Sometimes I think the waiting of Advent - waiting for God to break into our world with salvation and redemption - can, if we aren't careful, turn into a fixed idea of what it is we're waiting for. We gather ideas and images of what the redemption will look like, what needs to happen in order for our salvation to be complete. And sometimes when redemption comes it is not at all in the shape we anticipated. Sometimes it doesn't even look particularly redemptive. Sometimes a redemptive moment is disguised under moments of shock and grief, and we have to wait a while. Only when the shock of events begins to recede do we begin to understand that redemption is hidden in the shadows of current events, waiting to dawn on us when the right moment comes.

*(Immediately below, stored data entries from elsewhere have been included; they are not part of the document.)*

{"compound": "cubic SrCa3O4", "space_group": "Pm-3m", "system": "vacancy on the Ca sublattice", "method": "r2SCAN with HSE06 band edges", "zero-phonon line energy E_ZPL for capture of an electron by the defect with charge -1 [eV]": 3.86, "relaxation energy for electron capture in charge state -1 [eV]": 0.79, "average vibrational quantum for electron capture by a centre of charge -1 [meV]": 48, "lower bound on the electron–phonon coupling strength (Huang–Rhys S) for electron capture at defect charge -1": 16.4, "classical nonradiative multiphonon (NMP) barrier for electron capture in charge state -1 [eV]": 3.01, "vertical emission energy for radiative electron capture by the -1 state [eV]": 3.08}
{"compound": "Gd2WO6", "space_group": "P212121", "system": "Gd migration by the interstitial mechanism, charge: 3, path: the easiest", "method": "r2SCAN on a learned potential's paths", "migration barrier [eV]": 0.47}
{"compound": "ZnInAsTe", "space_group": "R3m", "system": "Al on Zn's site, in the growth that favours it most", "method": "r2SCAN+rVV10 with HSE06 band edges", "energy of formation for net charge +1 with the electron chemical potential at the VBM [eV]": -0.40, "energy of formation for net charge 0 with the electron chemical potential at the VBM [eV]": 0.61}
{"compound": "orthorhombic K2HgCl4·H2O", "space_group": "Pbam", "system": "(001) facet, top layer 2 H, then 2 Cl, from the bulk band edges", "method": "r2SCAN", "CBM depth below vacuum [eV]": 3.81}
{"compound": "Rb2Ag4S3", "space_group": "C2/m", "method": "r2SCAN with HSE06 band edges", "remark": "only lower bounds", "n-type doping limit below the CBM [eV]": 0.29}
{"compound": "Hg3ZrS2Cl6", "space_group": "P21/c", "system": "(11-1) surface, ending in Hg over Cl", "method": "r2SCAN+rVV10", "specific surface energy [J/m²]": 0.31}
{"compound": "Ag3(NO3)2(N3)", "space_group": "Cmc21", "system": "(100) surface, ending in O over NO", "method": "r2SCAN", "specific surface energy [J/m²]": 0.35}
{"compound": "zinc blende CdTe", "method": "r2SCAN+rVV10", "energy above hull (E_hull) [meV atom⁻¹]": 0.0, "cohesive energy of the solid [eV per atom]": 2.43, "density [g cm⁻³]": 5.75, "formation energy with SOC [eV per atom]": -0.509, "lab value": "cohesive energy 2.08 eV per atom (β, 298 K), density 5.86 g/cm³ (cubic), formation enthalpy -92.5 kJ/mol (single crystal, 298 K)"}
{"compound": "Ga0.967B0.033P", "space_group": "P6_3mc", "system": "chemically disordered alloy", "method": "HSE06", "calculated band gap [eV]": 2.17}
{"compound": "Pd4Se", "space_group": "P-421c", "system": "(001) surface, ending in half a plane of Se over 2 Pd", "method": "r2SCAN", "specific surface energy [J/m²]": 1.20}
{"compound": "HfSiO4", "space_group": "I41/amd", "system": "Hf vacancy", "method": "r2SCAN", "remark": "v_Hf(-4) may not be converged", "(4−/2−) thermodynamic transition level above the valence band edge [eV]": 1.22}
{"compound": "orthorhombic ScSbTe3", "space_group": "Pnma", "system": "Cr atom occupying a Sc lattice site, in the growth limit that most favours this defect", "method": "r2SCAN+rVV10 with HSE06 band edges", "defect formation energy with E_F halfway between the VBM and CBM [eV]": 0.15}
{"compound": "hexagonal MoTeS", "space_group": "P6_3mc", "method": "r2SCAN+rVV10", "E_exf [meV Å⁻²]": 29.3, "E_exf per atom [meV atom⁻¹]": 95, "electrostatic potential step across the monolayer [eV]": 1.52, "layer thickness between outermost atomic planes [Å]": 3.36}
{"compound": "Al17O21N3", "space_group": "P1", "system": "C on N's site, site 1a at 0.48 0.24 0.51, in the growth that favours it most", "method": "r2SCAN with HSE06 band edges", "defect formation energy with E_F halfway between the VBM and CBM [eV]": 2.30}
{"compound": "rhombohedral Sr3ScRhO6", "space_group": "R-3c", "system": "neutral vacancy on the Rh sublattice, Rh-rich chemical potentials", "method": "r2SCAN", "defect formation energy [eV]": 3.55}
{"compound": "monoclinic Y4Ga2O9", "space_group": "P2_1/c", "system": "H interstitial, in the growth limit that most favours this defect", "method": "r2SCAN with HSE06 band edges", "energy of formation for net charge +1 with the electron chemical potential at the VBM [eV]": -2.16, "energy of formation for net charge 0 with the electron chemical potential at the VBM [eV]": 2.23, "energy of formation for net charge -1 with the electron chemical potential at the VBM [eV]": 4.74}
{"compound": "monoclinic Mg(NH3)(H5BN)2", "space_group": "P2_1/c", "system": "(001) facet, top layer N (out of NH), then half a plane of H, H (out of NH) and HB", "method": "r2SCAN+rVV10", "specific surface energy [J/m²]": 0.45}
{"compound": "monoclinic La2CuS4", "space_group": "P2_1/c", "system": "(001) facet, top layer S, then La", "method": "r2SCAN", "outward relaxation of surface S atoms relative to the slab center [Å]": 0.05}
{"compound": "monoclinic NaZnPO4", "space_group": "P2_1/c", "system": "Mg atom occupying a Na lattice site, in the growth limit that most favours this defect", "method": "r2SCAN with HSE06 band edges", "remark": "further charges may be stable", "defect formation energy with E_F halfway between the VBM and CBM [eV]": 0.15}
{"compound": "monoclinic MgZn3F8", "space_group": "Cm", "system": "(110) facet, top layer F, then F and Mg, from the bulk band edges", "method": "HSE06", "CBM depth below vacuum [eV]": 2.95}
{"compound": "Ba2Hf7O16", "space_group": "R-3", "system": "neutral O vacancy, site 6c at 0 0 0.43, O-rich", "method": "r2SCAN", "defect formation energy [eV]": 6.60}
{"compound": "Na3La9O3(BO3)8", "space_group": "P-62m", "system": "(10-12) surface, ending in O (out of O2B) over half a plane of O, LaO, OB (out of O2B) and NaLaO4B2, from the bulk band edges", "method": "HSE06", "ionisation energy [eV]": 6.34}
{"compound": "tetragonal GaAlSb2", "space_group": "P-4m2", "system": "Sb self-interstitial", "method": "HSE06", "(0/+) thermodynamic transition level above the valence band edge [eV]": 0.21, "(0/+) thermodynamic transition level below the conduction band edge [eV]": 0.89, "(−/0) thermodynamic transition level above the valence band edge [eV]": 0.66, "(−/0) thermodynamic transition level below the conduction band edge [eV]": 0.44}
{"compound": "tetragonal NaAlH4", "system": "(001) facet, top layer 2 H, then NaAl, from the bulk band edges", "method": "HSE06", "CBM depth below vacuum [eV]": 1.39}
{"compound": "orthorhombic Zr4GeN2", "space_group": "Cmcm", "system": "(001) facet, top layer ZrGe, then Zr", "method": "r2SCAN", "workfunction [eV]": 3.68}
{"compound": "tetragonal AgCuAl2Se4", "space_group": "I-42m", "system": "antisite Cu on the Ag sublattice, in the growth limit that most favours this defect", "method": "r2SCAN with HSE06 band edges", "defect formation energy with E_F halfway between the VBM and CBM [eV]": -0.10}
{"compound": "Y3Ga5O12", "space_group": "Ia-3d", "system": "Ga on Y's site", "method": "r2SCAN with HSE06 band edges", "remark": "further charges may be stable", "zero-phonon line energy E_ZPL for capture of an electron by the defect with charge +1 [eV]": 4.18, "relaxation energy for electron capture in charge state +1 [eV]": 1.13, "average vibrational quantum for electron capture by a centre of charge +1 [meV]": 54, "lower bound on the electron–phonon coupling strength (Huang–Rhys S) for electron capture at defect charge +1": 21.0, "classical nonradiative multiphonon (NMP) barrier for electron capture in charge state +1 [eV]": 2.05, "vertical emission energy for radiative electron capture by the +1 state [eV]": 3.05}
{"compound": "β-Ga2O3", "space_group": "C2/m", "system": "Zr–Ca defect pair (Zr_Ga–Ca_Ga)", "method": "HSE06", "pairing energy for Fermi level at the host's own trapped hole's level (energy released on pairing) [eV]": 0.06, "pairing energy for Fermi level in the middle of the gap (energy released on pairing) [eV]": 0.55, "pairing energy for Fermi level at the conduction band minimum (energy released on pairing) [eV]": 0.55, "pairing energy for neutral defects (energy released on pairing) [eV]": 3.97}
{"compound": "tetragonal KNaPrNbO5", "space_group": "P4/nmm", "system": "(001) facet, top layer half a plane of K, then O", "method": "r2SCAN", "remark": "4f levels left out", "lowest empty surface level below the bottom of the conduction band [eV]": 0.26, "half the trace of the surface stress tensor (tensile positive) [N/m]": 0.0}
{"compound": "rhombohedral Li2(BH4)(NH2)", "space_group": "R-3", "system": "(11-20) facet, top layer H, then 2 H and Li, from the bulk band edges", "method": "r2SCAN", "ionisation energy [eV]": 5.89}
{"compound": "Y12Ni6Pb", "space_group": "Im-3", "system": "(100) surface, ending in 4 Y over Ni", "method": "r2SCAN", "workfunction [eV]": 3.11}
{"compound": "monoclinic Sc2FeGe2", "space_group": "C2/m", "system": "(20-1) facet, top layer Sc, then Ge", "method": "r2SCAN", "half the trace of the surface stress tensor (tensile positive) [N/m]": 0.8}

Death seems pretty bleak as an answer to prayer. But even a shortened life still has its impact. Even now, years later, I still sometimes think I see Randy's extraordinary clear blue eyes looking into mine, searching for honesty, looking for the answer I'm afraid to articulate. Even now, his legacy to me is to make me brave enough to tell the truth, to myself most of all, regardless of whether other people approve.

Earlier this year I collected up a lot of poems and prayers about death while I was planning a memorial service. I came across this one, which was originally written for Jonny's father . It fits the theme rather aptly of transforming our idea of what we are waiting and praying for. Sometimes our prayers get answered, but not at all in the way we've envisaged.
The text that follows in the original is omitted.